Even though classes are over for me, I am continuing to work on a project for one of my professors, who has an interest in data security/privacy. What the work is, is to attempt to create a program that can encrypt and decrypt pdf files using Shamir's Secret Sharing effectivly and efficiently.
If you don't know what Secret Sharing is regarding to encryption it is the following: We take a 'secret' and generate an arbitrary number of shares from it, which can be then distributed safely accross what ever medium. Individually these shares are useless, but when a specific number of shares, k, are combined, they reconstruct the original secret. An easier way to think of it is say you have a switch to deploy a bomb, however it is kept protected by locks. 5 people have keys for the locks, therefore you need 3 of the people to use their keys to open the 3 locks in order to flip the switch. Read the Wiki for more details on the technique. In my project, each letter in the PDF document is treated as a secret, and split into 5 shares. 5 pdf documents are created to hold the corresponding shares for the entire document and 3 share files are required in order to reconstruct the original document. Reconstruction is done by calculating Lagrange basis polynomials. Again read the wiki for more info.
One problem that arises is that this technique is weak to frequency analysis attacks. This means that characters are directly mapped to a different character. So so say we have the letter 'a' as a secret to be shared then as example the following secrets are generated for it:
Secret 1: b
Secret 2: D
Secret 3: j
Secret 4: 8
Secret 5: y
This seems fine as there is no way someone looking at those 5 shares could figure out our secret is 'a'. However the problem lies in the fact that EVERYTIME the letter 'a' is shared in our document it will appear as 'b' in secret 1, 'D' in secret 2, etc. This is fixed by modifying how we create the shares which now uses the sumation of the degrees of our polynomials as the functions for computing secrets.

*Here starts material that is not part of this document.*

First-principles data

bare Ru(0001) versus methylated amorphous SiO2 (a model of SiOCH), with 2.8 Si-CH3 and 1.4 OH per nm², initial uptake of bis(ethylcyclopentadienyl)ruthenium after the inhibitor 3-hexyne (100 Pa; a layer with a one-molecule gap in each cell wherever it stays), precursor at 10 Pa by transition-state theory on rev-vdW-DF2//r²SCAN+rVV10 (no better than guessing on published processes) (remark: this method missed its lab check on sticking probabilities; first steps on ideal surfaces, not a film's selectivity; one patch of a glass that a learned potential made; the slab may have a lower form; this approach missed its lab check on selectivity; uptake on Ru(0001) is rough; uptake on SiOCH may be too high) -> log10 of the Ru(0001)/SiOCH uptake rate ratio at 250 °C 10.9, log10 of the Ru(0001)/SiOCH uptake rate ratio at 350 °C 8.4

Secret sharing is not restricted to text, since to calculate text values, we use the numerical equivilant and share that value, what is stopping us from sharing images and sharing the RGB values? nothing at all! If we take a pixel from an image, and create shares of the R, G and B values of that pixel, our image is virtually destroyed in the shares, and can be reconstructed in the same manner as text is. This is however more computationally expensive as instead of performing one 'sharing' operation per character, we are performing 3 operations for every pixel.
As for the progress of the project, I have implemented the text features fully, and currently am working on image sharing. Unfortunately taking a 2~ week break for exams has made me feel rusty on the project and I REALLY wish I had commented my code better at the time
Anyways, I hope I enlightened you slightly on a strong encryption technique which isn't too hard to implement in code yourself as the computer will deal with all the actual math for you! If you have any questions feel free to ask, time for me to re-aquaintent myself with my code!